=== Goal of the exercise ===
Write out exactly, with no other output, the lines below from the one that contains "LaPd; Pnma; -;" through the end.

=== Input data ===

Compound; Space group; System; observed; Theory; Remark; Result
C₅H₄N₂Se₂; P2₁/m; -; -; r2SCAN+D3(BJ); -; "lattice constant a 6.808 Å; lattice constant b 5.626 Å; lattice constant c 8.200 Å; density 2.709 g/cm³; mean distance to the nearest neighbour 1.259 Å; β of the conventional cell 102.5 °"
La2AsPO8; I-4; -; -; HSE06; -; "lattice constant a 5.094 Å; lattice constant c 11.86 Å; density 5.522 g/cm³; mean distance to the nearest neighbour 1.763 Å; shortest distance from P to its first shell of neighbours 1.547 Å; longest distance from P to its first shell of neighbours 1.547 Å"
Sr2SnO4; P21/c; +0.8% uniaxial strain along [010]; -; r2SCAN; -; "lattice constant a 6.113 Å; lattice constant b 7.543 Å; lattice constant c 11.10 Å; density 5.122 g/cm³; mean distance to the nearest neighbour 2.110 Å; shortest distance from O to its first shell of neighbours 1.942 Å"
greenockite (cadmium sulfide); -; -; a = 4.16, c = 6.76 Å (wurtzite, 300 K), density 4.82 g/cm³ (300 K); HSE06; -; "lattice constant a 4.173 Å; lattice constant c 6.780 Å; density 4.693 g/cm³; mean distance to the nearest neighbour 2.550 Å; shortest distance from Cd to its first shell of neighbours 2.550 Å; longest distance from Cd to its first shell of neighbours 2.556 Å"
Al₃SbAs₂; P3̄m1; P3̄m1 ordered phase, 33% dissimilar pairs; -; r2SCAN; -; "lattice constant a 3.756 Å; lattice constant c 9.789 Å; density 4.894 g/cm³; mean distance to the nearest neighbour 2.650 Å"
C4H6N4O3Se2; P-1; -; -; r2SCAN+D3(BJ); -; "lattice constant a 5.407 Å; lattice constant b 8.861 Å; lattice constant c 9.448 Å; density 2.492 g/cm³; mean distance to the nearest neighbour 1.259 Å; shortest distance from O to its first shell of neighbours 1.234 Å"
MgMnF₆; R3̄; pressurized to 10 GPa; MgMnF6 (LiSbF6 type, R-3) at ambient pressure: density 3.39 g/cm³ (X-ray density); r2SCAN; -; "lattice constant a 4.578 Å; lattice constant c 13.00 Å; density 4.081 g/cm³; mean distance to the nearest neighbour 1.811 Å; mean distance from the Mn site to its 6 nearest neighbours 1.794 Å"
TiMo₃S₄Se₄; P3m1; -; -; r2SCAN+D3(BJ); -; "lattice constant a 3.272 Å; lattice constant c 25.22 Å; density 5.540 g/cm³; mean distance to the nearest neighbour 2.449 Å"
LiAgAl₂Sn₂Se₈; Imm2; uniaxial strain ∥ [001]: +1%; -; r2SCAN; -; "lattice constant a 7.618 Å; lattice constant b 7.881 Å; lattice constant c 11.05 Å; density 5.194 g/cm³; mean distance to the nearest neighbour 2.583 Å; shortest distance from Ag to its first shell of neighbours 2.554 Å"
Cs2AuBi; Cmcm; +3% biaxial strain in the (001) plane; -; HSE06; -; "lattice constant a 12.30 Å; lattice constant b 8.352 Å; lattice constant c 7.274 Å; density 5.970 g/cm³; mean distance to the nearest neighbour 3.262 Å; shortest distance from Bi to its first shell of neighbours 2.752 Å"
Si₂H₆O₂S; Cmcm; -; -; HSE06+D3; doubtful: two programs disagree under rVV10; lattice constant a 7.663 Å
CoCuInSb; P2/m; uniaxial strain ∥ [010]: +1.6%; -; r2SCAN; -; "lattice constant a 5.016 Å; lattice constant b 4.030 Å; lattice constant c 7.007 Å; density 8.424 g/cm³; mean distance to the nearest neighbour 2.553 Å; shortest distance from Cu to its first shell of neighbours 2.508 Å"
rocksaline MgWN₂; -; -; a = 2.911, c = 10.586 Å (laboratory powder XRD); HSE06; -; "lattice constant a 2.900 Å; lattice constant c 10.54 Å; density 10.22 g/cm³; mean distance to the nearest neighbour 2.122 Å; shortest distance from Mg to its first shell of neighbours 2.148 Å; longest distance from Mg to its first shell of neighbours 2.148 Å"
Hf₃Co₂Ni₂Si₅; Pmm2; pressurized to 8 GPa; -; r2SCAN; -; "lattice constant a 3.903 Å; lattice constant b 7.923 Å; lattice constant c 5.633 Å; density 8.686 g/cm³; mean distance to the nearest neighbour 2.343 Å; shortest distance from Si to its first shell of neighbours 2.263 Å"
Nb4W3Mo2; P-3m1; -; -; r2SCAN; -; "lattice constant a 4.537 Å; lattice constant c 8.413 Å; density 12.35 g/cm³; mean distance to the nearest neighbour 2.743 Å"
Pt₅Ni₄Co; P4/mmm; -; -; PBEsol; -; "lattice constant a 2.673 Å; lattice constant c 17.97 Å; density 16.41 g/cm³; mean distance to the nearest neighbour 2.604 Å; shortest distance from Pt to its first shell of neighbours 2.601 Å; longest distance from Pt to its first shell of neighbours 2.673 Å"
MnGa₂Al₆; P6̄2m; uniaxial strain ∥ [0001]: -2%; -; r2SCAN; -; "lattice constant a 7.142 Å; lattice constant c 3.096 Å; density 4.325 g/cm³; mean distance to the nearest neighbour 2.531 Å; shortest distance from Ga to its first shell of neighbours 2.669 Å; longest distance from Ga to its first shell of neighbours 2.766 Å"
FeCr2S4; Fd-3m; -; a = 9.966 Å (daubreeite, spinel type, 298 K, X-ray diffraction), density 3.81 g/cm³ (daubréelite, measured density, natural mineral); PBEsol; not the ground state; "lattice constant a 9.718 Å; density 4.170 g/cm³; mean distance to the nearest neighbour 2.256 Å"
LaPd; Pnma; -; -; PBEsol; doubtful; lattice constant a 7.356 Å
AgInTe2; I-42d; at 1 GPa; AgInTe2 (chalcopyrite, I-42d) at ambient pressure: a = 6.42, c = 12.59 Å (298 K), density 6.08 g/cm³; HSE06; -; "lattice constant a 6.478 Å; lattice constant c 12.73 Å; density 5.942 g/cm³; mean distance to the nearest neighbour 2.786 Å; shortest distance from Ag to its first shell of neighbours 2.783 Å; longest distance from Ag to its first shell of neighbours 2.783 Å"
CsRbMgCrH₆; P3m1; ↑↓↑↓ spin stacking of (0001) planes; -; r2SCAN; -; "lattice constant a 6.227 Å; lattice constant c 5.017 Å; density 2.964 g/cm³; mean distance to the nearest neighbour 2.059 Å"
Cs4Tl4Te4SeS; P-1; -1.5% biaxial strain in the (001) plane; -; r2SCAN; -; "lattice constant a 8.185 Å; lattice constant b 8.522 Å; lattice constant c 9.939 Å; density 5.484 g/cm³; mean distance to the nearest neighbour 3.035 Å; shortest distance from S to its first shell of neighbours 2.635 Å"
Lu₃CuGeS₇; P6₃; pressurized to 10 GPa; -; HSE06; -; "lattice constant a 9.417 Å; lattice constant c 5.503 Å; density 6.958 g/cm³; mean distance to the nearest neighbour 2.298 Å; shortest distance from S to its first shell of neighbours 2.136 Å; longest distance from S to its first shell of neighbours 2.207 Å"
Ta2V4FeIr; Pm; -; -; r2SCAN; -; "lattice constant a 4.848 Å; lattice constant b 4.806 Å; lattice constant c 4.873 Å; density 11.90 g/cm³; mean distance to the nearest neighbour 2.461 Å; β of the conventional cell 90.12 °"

=== Your response ===
LaPd; Pnma; -; -; PBEsol; doubtful; lattice constant a 7.356 Å
AgInTe2; I-42d; at 1 GPa; AgInTe2 (chalcopyrite, I-42d) at ambient pressure: a = 6.42, c = 12.59 Å (298 K), density 6.08 g/cm³; HSE06; -; "lattice constant a 6.478 Å; lattice constant c 12.73 Å; density 5.942 g/cm³; mean distance to the nearest neighbour 2.786 Å; shortest distance from Ag to its first shell of neighbours 2.783 Å; longest distance from Ag to its first shell of neighbours 2.783 Å"
CsRbMgCrH₆; P3m1; ↑↓↑↓ spin stacking of (0001) planes; -; r2SCAN; -; "lattice constant a 6.227 Å; lattice constant c 5.017 Å; density 2.964 g/cm³; mean distance to the nearest neighbour 2.059 Å"
Cs4Tl4Te4SeS; P-1; -1.5% biaxial strain in the (001) plane; -; r2SCAN; -; "lattice constant a 8.185 Å; lattice constant b 8.522 Å; lattice constant c 9.939 Å; density 5.484 g/cm³; mean distance to the nearest neighbour 3.035 Å; shortest distance from S to its first shell of neighbours 2.635 Å"
Lu₃CuGeS₇; P6₃; pressurized to 10 GPa; -; HSE06; -; "lattice constant a 9.417 Å; lattice constant c 5.503 Å; density 6.958 g/cm³; mean distance to the nearest neighbour 2.298 Å; shortest distance from S to its first shell of neighbours 2.136 Å; longest distance from S to its first shell of neighbours 2.207 Å"
Ta2V4FeIr; Pm; -; -; r2SCAN; -; "lattice constant a 4.848 Å; lattice constant b 4.806 Å; lattice constant c 4.873 Å; density 11.90 g/cm³; mean distance to the nearest neighbour 2.461 Å; β of the conventional cell 90.12 °"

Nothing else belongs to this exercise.